Tax change would drain away energy investment, industry says
Proposed changes to how investments in energy companies are taxed could deal a serious blow to the industry and set back efforts toward energy independence, say industry officials and
One change involves how investors write off “intangible drilling costs.” Investors would be required to spread the deductions for those costs over five or seven years.
Also referred to as geological and geophysical amortization, intangible drilling costs are for things other than equipment, such as wages and fuel.
Extending the amortization period for those costs to five or seven years, rather than allowing a deduction from a single year’s income taxes, would remove more than $1 billion from efforts to find and develop new sources of gas or oil, according to the Independent Petroleum Association of America.

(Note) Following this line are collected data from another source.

Relaxed structures: NbVW

In NbVW, every V atom was replaced by Zr or Mo. Each began in the structure of NbVW, and the atoms and the lattice relaxed within its symmetry.

NbVW (Imma), relaxed in vdW-DF2 (VASP):
{"group": "Imma", "cell": {"a": 5.208, "b": 5.347, "c": 7.447}, "sites": [["Nb", "4e", 0, 0.25, 0.3751], ["V", "4d", 0.25, 0.25, 0.75], ["W", "4a", 0, 0, 0]]}

NbVW (Imma), relaxed in r2SCAN+SOC (our DFT code):
{"group": "Imma", "cell": {"a": 5.121, "b": 5.216, "c": 7.293}, "sites": [["Nb", "4e", 0, 0.25, 0.3749], ["V", "4d", 0.25, 0.25, 0.75], ["W", "4a", 0, 0, 0]]}

NbVW (Imma), relaxed in HSE06 (our DFT code):
{"group": "Imma", "cell": {"a": 5.095, "b": 5.21, "c": 7.268}, "sites": [["Nb", "4e", 0, 0.25, 0.3753], ["V", "4d", 0.25, 0.25, 0.75], ["W", "4a", 0, 0, 0]]}

NbZrW (Imma), relaxed in r2SCAN (our DFT code):
{"group": "Imma", "cell": {"a": 5.261, "b": 5.704, "c": 7.715}, "sites": [["Nb", "4e", 0, 0.25, 0.1237], ["W", "4d", 0.25, 0.25, 0.75], ["Zr", "4b", 0, 0, 0.5]]}

NbZrW (Imma), relaxed in PBEsol (our DFT code):
{"group": "Imma", "cell": {"a": 5.242, "b": 5.609, "c": 7.671}, "sites": [["Nb", "4e", 0, 0.25, 0.1234], ["W", "4d", 0.25, 0.25, 0.75], ["Zr", "4b", 0, 0, 0.5]]}

NbZrW (Imma), relaxed in vdW-DF2 (VASP):
{"group": "Imma", "cell": {"a": 5.377, "b": 5.863, "c": 7.882}, "sites": [["Nb", "4e", 0, 0.25, 0.1242], ["W", "4d", 0.25, 0.25, 0.75], ["Zr", "4b", 0, 0, 0.5]]}

NbZrW (Imma), relaxed in r2SCAN+SOC (our DFT code):
{"group": "Imma", "cell": {"a": 5.268, "b": 5.695, "c": 7.715}, "sites": [["Nb", "4e", 0, 0.25, 0.1236], ["W", "4d", 0.25, 0.25, 0.75], ["Zr", "4b", 0, 0, 0.5]]}

NbZrW (Imma), relaxed in HSE06 (our DFT code):
{"group": "Imma", "cell": {"a": 5.238, "b": 5.711, "c": 7.672}, "sites": [["Nb", "4e", 0, 0.25, 0.124], ["W", "4d", 0.25, 0.25, 0.75], ["Zr", "4b", 0, 0, 0.5]]}

NbMoW (Imma), relaxed in r2SCAN (our DFT code):
{"group": "Imma", "cell": {"a": 5.229, "b": 5.311, "c": 7.456}, "sites": [["Mo", "4c", 0.25, 0.25, 0.25], ["Nb", "4e", 0, 0.25, 0.626], ["W", "4a", 0, 0, 0]]}

NbMoW (Imma), relaxed in PBEsol (our DFT code):
{"group": "Imma", "cell": {"a": 5.192, "b": 5.285, "c": 7.408}, "sites": [["Mo", "4d", 0.25, 0.25, 0.75], ["Nb", "4e", 0, 0.25, 0.3741], ["W", "4a", 0, 0, 0]]}

NbMoW (Imma), relaxed in vdW-DF2 (VASP):
{"group": "Imma", "cell": {"a": 5.345, "b": 5.438, "c": 7.627}, "sites": [["Mo", "4c", 0.25, 0.25, 0.25], ["Nb", "4e", 0, 0.25, 0.626], ["W", "4a", 0, 0, 0]]}

NbMoW (Imma), relaxed in r2SCAN+SOC (our DFT code):
{"group": "Imma", "cell": {"a": 5.225, "b": 5.315, "c": 7.456}, "sites": [["Mo", "4c", 0.25, 0.25, 0.25], ["Nb", "4e", 0, 0.25, 0.626], ["W", "4a", 0, 0, 0]]}

NbMoW (Imma), relaxed in HSE06 (our DFT code):
{"group": "Imma", "cell": {"a": 5.205, "b": 5.304, "c": 7.426}, "sites": [["Mo", "4d", 0.25, 0.25, 0.75], ["Nb", "4e", 0, 0.25, 0.3741], ["W", "4a", 0, 0, 0]]}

The proposed changes contained in President Obama’s budget measure “could cripple the American producers that are pivotal” for developing domestic supplies, the association said.
The provision’s implications in western Colorado are significant for large companies and small investors.
“For the big companies, it’ll be huge,” said Kathy M. White, a certified public accountant at Chadwick, Steinkirchner and Davis in Grand Junction.
Individuals, however, also would be affected because they could no longer quickly write off their investments’ intangible costs, especially in case of dry holes.
That could take its toll in helping independent producers amass the capital needed to drill wells.
“If you can’t write them off, that will make people less willing to get out and take a risk with their
money,” Grand Junction land man Don Moyer said.
“People aren’t going to be that excited about investing,” White said.
Independent producers drill 90 percent of the oil and gas wells in the United States, which means tax increases hurt these companies the most, said Barry Russell of the Independent Petroleum Association of America, calling the tax package “a devastating blow to the American oil and natural gas industry.”
In proposing the elimination of “oil and gas company preferences,” the Obama administration said its proposals would raise nearly $31.48 billion of revenue by fiscal 2019.
The administration also proposes elimination of credits for enhanced oil recovery efforts and the marginal-well tax credit, the deduction for tertiary injectants, and the passive loss exception for working interests in oil and gas properties.